_Task directions_
Within the entries below, the lines from the one with "NaSbTe2 in R3m" through the one with "Within DFT (PBEsol), MoCo2" are to be set down exactly, both ends kept.
====
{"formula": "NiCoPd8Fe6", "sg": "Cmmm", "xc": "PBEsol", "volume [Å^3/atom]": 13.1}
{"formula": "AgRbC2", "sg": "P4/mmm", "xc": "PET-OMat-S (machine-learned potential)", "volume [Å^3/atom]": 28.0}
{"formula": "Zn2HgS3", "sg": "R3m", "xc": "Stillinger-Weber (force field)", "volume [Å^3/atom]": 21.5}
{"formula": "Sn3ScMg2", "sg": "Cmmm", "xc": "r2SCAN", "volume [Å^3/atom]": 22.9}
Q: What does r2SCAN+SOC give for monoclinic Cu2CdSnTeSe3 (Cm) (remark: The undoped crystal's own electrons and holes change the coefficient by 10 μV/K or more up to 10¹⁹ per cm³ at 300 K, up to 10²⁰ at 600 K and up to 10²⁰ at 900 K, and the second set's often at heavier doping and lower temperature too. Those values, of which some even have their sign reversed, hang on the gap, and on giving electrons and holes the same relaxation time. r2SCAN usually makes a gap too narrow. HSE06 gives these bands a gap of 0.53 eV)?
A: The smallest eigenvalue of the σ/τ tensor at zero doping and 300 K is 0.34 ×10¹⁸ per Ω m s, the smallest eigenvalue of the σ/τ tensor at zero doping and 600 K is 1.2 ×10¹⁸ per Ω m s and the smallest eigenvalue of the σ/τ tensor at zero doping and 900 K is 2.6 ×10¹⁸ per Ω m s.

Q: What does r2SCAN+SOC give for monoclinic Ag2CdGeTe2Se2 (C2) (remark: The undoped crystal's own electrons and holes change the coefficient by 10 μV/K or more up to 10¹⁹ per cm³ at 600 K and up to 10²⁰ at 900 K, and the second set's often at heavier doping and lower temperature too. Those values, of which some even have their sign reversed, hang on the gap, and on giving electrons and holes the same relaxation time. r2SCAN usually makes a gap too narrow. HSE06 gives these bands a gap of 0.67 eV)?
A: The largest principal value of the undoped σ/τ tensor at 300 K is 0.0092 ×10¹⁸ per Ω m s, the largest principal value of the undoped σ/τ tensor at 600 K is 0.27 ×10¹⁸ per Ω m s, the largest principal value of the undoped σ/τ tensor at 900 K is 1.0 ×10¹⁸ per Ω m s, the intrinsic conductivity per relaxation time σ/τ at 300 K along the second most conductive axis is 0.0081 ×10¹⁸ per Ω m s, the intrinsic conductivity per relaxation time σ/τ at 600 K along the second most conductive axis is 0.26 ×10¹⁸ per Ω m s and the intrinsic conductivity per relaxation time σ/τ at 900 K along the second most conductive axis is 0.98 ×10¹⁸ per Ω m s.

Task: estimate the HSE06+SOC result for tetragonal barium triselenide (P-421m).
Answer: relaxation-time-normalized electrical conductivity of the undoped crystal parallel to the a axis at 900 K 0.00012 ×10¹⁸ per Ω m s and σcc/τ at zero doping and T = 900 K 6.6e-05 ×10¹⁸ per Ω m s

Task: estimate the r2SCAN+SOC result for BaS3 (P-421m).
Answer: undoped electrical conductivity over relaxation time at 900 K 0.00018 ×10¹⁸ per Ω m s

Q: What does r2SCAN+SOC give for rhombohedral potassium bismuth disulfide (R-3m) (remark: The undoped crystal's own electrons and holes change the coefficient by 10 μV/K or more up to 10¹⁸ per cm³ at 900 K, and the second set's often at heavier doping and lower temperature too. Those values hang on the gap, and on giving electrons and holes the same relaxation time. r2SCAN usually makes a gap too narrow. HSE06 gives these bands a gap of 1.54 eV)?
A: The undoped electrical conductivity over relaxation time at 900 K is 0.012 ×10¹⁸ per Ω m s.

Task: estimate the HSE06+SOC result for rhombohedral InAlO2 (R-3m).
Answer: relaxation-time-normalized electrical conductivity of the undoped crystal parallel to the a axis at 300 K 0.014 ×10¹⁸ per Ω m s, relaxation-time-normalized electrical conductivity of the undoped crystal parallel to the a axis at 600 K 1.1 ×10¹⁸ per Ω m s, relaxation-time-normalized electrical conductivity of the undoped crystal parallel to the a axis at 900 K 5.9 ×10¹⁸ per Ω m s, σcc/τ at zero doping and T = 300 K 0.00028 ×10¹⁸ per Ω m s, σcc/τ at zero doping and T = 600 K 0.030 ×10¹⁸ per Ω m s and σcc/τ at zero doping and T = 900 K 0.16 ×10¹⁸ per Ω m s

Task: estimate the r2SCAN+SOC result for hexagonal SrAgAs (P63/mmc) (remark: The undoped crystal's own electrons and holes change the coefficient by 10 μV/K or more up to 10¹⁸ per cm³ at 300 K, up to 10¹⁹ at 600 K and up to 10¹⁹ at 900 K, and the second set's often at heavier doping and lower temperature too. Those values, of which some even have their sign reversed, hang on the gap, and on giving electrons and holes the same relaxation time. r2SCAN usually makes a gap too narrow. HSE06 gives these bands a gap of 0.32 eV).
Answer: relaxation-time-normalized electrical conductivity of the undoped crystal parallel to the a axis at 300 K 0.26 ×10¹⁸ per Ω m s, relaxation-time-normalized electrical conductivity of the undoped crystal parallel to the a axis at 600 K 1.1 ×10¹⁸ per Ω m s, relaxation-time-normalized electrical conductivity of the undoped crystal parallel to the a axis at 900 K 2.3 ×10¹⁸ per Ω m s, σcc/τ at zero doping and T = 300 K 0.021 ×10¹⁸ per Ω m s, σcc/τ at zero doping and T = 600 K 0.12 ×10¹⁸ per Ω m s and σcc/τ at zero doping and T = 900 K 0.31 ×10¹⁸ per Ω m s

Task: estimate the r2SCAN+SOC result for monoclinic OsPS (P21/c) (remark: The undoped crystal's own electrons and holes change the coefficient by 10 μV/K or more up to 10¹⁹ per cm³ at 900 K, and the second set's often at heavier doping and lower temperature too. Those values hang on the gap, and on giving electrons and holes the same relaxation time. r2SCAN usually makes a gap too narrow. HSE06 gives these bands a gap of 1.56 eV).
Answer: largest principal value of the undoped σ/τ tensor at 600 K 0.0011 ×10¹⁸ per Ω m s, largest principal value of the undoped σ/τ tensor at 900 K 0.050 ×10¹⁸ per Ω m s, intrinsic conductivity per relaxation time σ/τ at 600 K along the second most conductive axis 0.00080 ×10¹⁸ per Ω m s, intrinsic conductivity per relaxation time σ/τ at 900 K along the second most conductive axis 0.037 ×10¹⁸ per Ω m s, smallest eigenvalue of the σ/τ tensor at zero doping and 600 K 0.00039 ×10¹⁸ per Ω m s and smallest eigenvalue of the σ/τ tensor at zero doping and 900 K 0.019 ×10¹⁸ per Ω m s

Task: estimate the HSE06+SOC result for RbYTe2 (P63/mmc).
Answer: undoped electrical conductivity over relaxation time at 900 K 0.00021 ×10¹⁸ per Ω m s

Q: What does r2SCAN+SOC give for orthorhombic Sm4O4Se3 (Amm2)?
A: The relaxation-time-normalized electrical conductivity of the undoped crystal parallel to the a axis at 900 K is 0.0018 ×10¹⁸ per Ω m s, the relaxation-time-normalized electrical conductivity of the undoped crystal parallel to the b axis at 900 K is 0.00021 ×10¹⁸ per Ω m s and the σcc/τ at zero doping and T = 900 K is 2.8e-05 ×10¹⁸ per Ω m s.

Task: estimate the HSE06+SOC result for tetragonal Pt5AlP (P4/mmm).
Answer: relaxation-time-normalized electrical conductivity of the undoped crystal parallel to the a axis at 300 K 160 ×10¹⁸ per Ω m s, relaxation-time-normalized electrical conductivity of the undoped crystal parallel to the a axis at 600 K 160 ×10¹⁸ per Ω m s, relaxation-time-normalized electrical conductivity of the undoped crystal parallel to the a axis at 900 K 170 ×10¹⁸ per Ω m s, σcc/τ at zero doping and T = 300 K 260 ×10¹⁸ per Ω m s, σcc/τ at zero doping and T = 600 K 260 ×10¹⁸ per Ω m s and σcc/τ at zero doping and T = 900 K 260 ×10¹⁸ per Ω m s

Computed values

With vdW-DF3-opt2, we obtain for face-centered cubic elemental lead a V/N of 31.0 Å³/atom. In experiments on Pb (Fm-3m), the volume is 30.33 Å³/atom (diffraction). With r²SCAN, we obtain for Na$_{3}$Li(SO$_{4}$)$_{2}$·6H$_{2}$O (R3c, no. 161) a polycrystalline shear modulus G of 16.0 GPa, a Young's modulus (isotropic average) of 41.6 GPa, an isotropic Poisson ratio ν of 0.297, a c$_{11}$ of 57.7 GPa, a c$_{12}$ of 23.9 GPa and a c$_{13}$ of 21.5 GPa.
====
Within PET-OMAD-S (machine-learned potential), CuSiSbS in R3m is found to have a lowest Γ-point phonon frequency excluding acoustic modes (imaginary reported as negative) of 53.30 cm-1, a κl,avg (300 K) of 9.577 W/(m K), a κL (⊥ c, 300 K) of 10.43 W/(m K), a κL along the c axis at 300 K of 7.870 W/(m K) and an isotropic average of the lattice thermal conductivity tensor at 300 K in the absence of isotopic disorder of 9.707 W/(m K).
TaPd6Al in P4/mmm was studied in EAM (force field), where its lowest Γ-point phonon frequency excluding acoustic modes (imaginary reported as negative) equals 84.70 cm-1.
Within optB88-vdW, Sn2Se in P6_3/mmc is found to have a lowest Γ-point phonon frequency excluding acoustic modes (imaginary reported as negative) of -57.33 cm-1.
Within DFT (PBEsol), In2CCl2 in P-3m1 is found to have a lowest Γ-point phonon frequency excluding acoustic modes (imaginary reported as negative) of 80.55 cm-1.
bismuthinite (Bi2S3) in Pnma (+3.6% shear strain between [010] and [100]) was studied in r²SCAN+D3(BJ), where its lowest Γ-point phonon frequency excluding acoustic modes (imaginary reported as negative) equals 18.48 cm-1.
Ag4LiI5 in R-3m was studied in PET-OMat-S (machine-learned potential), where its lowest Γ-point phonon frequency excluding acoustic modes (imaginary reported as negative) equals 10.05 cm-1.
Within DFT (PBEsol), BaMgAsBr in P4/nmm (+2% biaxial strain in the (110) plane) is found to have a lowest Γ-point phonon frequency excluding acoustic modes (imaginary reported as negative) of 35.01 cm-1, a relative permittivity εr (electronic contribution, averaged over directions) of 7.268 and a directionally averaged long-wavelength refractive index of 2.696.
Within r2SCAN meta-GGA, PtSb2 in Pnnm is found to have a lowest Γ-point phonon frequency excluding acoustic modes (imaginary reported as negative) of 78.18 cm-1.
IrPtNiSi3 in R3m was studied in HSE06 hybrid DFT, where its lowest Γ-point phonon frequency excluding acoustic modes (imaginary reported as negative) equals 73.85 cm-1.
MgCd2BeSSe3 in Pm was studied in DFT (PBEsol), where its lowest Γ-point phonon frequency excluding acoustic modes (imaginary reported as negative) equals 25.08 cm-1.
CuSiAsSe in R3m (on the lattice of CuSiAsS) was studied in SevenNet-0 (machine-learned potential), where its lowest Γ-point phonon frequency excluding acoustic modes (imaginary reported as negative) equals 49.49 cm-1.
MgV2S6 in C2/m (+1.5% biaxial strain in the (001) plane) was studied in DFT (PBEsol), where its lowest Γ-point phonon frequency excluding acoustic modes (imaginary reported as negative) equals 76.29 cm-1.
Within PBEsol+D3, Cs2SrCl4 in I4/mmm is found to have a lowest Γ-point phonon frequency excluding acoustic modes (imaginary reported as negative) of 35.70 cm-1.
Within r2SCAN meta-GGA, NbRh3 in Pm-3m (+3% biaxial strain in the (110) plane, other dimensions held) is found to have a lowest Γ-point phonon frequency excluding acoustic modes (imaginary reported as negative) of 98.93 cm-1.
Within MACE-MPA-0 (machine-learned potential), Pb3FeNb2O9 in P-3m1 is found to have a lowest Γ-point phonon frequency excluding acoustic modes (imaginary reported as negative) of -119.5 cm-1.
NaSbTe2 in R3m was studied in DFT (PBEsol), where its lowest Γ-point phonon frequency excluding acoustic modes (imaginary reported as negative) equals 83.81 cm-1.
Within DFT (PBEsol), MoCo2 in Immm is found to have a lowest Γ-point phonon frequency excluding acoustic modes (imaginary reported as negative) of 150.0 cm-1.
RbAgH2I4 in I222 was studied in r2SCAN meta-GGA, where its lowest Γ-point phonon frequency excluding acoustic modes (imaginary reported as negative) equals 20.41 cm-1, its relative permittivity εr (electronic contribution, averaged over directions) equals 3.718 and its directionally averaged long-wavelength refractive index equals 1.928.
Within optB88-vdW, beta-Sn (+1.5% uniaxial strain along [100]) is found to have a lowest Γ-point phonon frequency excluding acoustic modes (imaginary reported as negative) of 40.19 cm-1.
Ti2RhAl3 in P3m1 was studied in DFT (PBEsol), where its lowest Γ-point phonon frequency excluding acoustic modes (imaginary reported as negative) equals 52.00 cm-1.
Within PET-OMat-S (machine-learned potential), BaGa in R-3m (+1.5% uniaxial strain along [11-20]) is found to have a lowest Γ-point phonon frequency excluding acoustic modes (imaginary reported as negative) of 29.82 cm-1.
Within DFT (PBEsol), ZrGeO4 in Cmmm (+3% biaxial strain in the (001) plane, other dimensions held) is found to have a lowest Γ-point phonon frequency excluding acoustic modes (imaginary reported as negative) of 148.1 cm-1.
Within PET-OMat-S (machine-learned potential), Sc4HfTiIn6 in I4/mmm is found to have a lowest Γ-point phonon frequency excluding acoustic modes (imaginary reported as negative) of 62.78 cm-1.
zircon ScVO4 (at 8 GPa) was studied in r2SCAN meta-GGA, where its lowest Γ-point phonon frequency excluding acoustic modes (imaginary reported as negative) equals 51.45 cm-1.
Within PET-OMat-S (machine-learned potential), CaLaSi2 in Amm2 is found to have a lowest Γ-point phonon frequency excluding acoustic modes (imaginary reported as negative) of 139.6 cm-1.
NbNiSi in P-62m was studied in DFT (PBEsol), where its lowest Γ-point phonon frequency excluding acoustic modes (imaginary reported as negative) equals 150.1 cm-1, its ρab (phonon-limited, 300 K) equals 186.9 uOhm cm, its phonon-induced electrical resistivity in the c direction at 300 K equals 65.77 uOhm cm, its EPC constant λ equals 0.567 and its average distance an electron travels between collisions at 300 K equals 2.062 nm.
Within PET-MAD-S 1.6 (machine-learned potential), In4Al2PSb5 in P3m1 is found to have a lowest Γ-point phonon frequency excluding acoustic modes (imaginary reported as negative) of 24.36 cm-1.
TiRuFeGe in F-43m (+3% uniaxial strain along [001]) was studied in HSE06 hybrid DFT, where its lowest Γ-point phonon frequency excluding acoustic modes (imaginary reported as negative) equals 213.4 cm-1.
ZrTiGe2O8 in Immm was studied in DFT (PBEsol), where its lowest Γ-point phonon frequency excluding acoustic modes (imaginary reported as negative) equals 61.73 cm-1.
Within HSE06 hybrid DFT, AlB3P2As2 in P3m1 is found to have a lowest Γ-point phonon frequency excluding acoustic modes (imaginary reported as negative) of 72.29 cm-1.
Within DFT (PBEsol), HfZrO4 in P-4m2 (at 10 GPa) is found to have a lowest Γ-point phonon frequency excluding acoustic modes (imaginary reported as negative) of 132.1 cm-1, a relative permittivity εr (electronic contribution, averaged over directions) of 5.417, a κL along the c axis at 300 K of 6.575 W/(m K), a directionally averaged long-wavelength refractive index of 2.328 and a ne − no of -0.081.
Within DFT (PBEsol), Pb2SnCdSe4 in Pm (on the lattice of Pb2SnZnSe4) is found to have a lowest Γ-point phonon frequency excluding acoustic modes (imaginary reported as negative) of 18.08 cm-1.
====
_Answer space_
NaSbTe2 in R3m was studied in DFT (PBEsol), where its lowest Γ-point phonon frequency excluding acoustic modes (imaginary reported as negative) equals 83.81 cm-1.
Within DFT (PBEsol), MoCo2 in Immm is found to have a lowest Γ-point phonon frequency excluding acoustic modes (imaginary reported as negative) of 150.0 cm-1.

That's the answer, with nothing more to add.